295.

298.

A Sigh.—I caught this notion on the way, and rapidly took the readiest, poor words to hold it fast, so that it might not again fly away. And now it has died in these dry words, and hangs and flaps about in them—and I hardly know now, when I look upon it, how I could have had such happiness when I caught this bird.

299.

What one should Learn from Artists.—What means have we for making things beautiful, attractive, and desirable, when they are not so?—and I suppose they are never so in themselves! We have here something to learn from physicians, when, for example, they dilute what is bitter, or put wine and sugar into their mixing-bowl; but we have still more to learn from artists, who in fact, are continually concerned in devising such inventions and artifices.
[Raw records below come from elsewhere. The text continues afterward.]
Simulation summary

Ti2CO (P-3m1) by GGA-PBEsol => formation energy -1.75 eV atom⁻¹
First-principles data

Sn4TiS5Se5, two-dimensional structure by DFT-PBEsol (remark: doubtful: it relaxed to a cell whose proportions differ from the given one's by over 8%) -> ionization energy 5.81 eV
orthorhombic strontium zinc oxide(010) surface [Pnma, no. 62], 6.6 Å thick layer by DFT-PBEsol -> ionization energy 5.03 eV
Tl2BeSiTe4, (100)-oriented slab, ~8 Å thick, indexed on the ordered crystal's axes, outermost Te replaced by S by DFT-PBEsol -> ionization energy 5.79 eV
monoclinic barium metavanadate(010) surface [P2_1/c, no. 14], 5.3 Å thick layer by LDA+U -> ionization energy 6.28 eV
tetragonal In2MgPo4(101) surface [I-42m, no. 121], 17.1 Å thick layer by DFT-r2SCAN -> ionization energy 5.13 eV
monoclinic Bi2ZnF8(010) surface [C2/m, no. 12], 11.0 Å thick layer by DFT-HSE06 -> ionization energy 8.50 eV
Zn2MgSrGe2, (11-20)-oriented slab, roughly 9 angstroms thick, using the ordered phase's crystallographic axes by DFT-r2SCAN -> ionization energy 3.26 eV
monoclinic LiH2N [C2/c, no. 15], two-dimensional structure, 2 ML by MVS -> ionization energy 4.59 eV
monoclinic ScYLa2O6(010) surface [P2_1/c, no. 14], 5.9 Å thick layer by TASK -> ionization energy 5.18 eV
Ge3Si [P21/m], (110) surface, 10.1 Å film, hydrogen-capped by sX-LDA -> ionization energy 4.88 eV
monoclinic CdMgSSe(010) surface [Cm, no. 8], 10.4 Å thick layer by DFT-HSE06 -> ionization energy 6.65 eV
rhombohedral LaH2Cl [R-3m, no. 166], two-dimensional structure, 2 ML by HSE06+D3 -> ionization energy 6.61 eV
PtNi2F8, (001)-oriented slab, ~8 Å thick, indexed on the ordered crystal's axes, outermost F replaced by Cl by AM05 -> ionization energy 6.44 eV
CdGeTeO6 [P312], (11-20) surface, 7.6 Å film by DFT-r2SCAN -> ionization energy 7.48 eV
CsRhSe2 [P-3m1], (11-20) surface, 9.7 Å film by HISS -> ionization energy 3.63 eV
SnGe4Si [I-4m2], (100) surface, 4.1 Å film, hydrogen-capped by DFT-PBEsol -> ionization energy 4.73 eV
trigonal CoRaO6At(11-20) surface [P312, no. 149], 5.2 Å thick layer by DFT-HSE06 -> ionization energy 6.89 eV
Sc2InN3 [P4/nmm], (001) surface, 13.6 Å film by vdW-DF2 -> ionization energy 4.41 eV
monoclinic Zr3Ca2O8(100) surface [C2/m, no. 12], 5.2 Å thick layer by DFT-PBEsol -> ionization energy 4.35 eV
monoclinic BiCaBS4 [C2/m, no. 12], two-dimensional structure, 1 ML by r2SCAN+D3(BJ) -> ionization energy 6.34 eV
monoclinic SnNaF2Br(010) surface [P2_1/m, no. 11], 6.1 Å thick layer by DFT-HSE06 -> ionization energy 6.12 eV
trigonal SnSiGe2(10-10) surface [P-3m1, no. 164], H-capped slab of thickness 7.1 Å by SOGGA -> ionization energy 4.37 eV
trigonal Ga4NP2Sb(11-20) surface [P3m1, no. 156], 7.6 Å thick layer by DFT-PBEsol -> ionization energy 4.92 eV
orthorhombic Mg2BaO3(100) surface [Immm, no. 71], 5.3 Å thick layer by HISS -> ionization energy 5.46 eV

To withdraw from things until one no longer sees much of them, until one has even to see things into them, in order to see them at all—or to view them from the side, and as in a frame—or to place them so that they partly disguise themselves and only permit of perspective views—or to look at them through coloured glasses, or in the light of the sunset—or to furnish them with a surface or skin which is not fully transparent: we should learn all that from artists, and moreover be wiser than they. For this fine power of theirs usually ceases with them where art ceases and life begins; we, however, want to be the poets of our life, and first of all in the smallest and most commonplace matters.

300.

Prelude to Science.—Do you believe then that the sciences would have arisen and grown up if the sorcerers, alchemists, astrologers and witches had not been their forerunners; those who, with their promisings and foreshadowings, had first to create a thirst, a hunger, and a taste for hidden and forbidden powers? Yea, that infinitely more had to be promised than could ever be fulfilled, in order that something might be fulfilled in the domain of knowledge? Perhaps the whole of religion, also, may appear to some distant age as an exercise and a prelude, in like manner as the prelude and preparation of science here exhibit themselves, though not at all practised and regarded as such. Perhaps religion may have been the peculiar means for enabling individual men to enjoy but once the entire self-satisfaction of a God and all his self-redeeming power. Indeed!—one may ask—would man have learned at all to get on the tracks of hunger and thirst for himself, and to extract satiety and fullness out of himself, without that religious schooling and preliminary history? Had Prometheus first to fancy that he had stolen the light, and that he did penance for the theft—in order finally to discover that he had created the light, in that he had longed for the light, and that not only man, but also God had been the work of his hands and the clay in his hands? All mere creations of the creator?—just as the illusion, the theft, the Caucasus, the vulture, and the whole tragic Prometheia of all thinkers!

301.

Illusion of the Contemplative.—Higher men are distinguished from lower, by seeing and hearing immensely more, and in a thoughtful manner—and it is precisely this that distinguishes man from the animal, and the higher animal from the lower. The world always becomes fuller for him who grows up into the full stature of humanity; there are always more interesting fishing-hooks, thrown out to him; the number of his stimuli is continually on the increase, and similarly the varieties of his pleasure and pain,—the higher man becomes always at the same time happier and unhappier. An illusion, however, is his constant accompaniment all along: he thinks he is placed as a spectator and auditor before the great pantomime and concert of life; he calls his nature a contemplative nature, and thereby overlooks the fact that he himself is also a real creator, and continuous poet of life,—that he no doubt differs greatly from the actor in this drama, the so-called practical man, but differs still more from a mere onlooker or spectator before the stage. There is certainly vis contemplativa, and re-examination of his work peculiar to him as poet, but at the same time, and first and foremost, he has the vis creativa, which the practical man or doer lacks, whatever appearance and current belief may say to the contrary. It is we, we who think and feel, that actually and unceasingly make something which does not yet exist: the whole eternally increasing world of valuations, colours, weights, perspectives, gradations, affirmations and negations. This composition of ours is continually learnt, practised, and translated into flesh and actuality, and even into the commonplace, by the so-called practical men (our actors, as we have said). Whatever has value in the present world, has it not in itself, by its nature,—nature is always worthless:—but a value was once given to it, bestowed upon it, and it was we who gave and bestowed! We only have created the world which is of any account to man!—But it is precisely this knowledge that we lack, and when we get hold of it for a moment we have forgotten it the next: we misunderstand our highest power, we contemplative men, and estimate ourselves at too low a rate,—we are neither as proud nor as happy as we might be.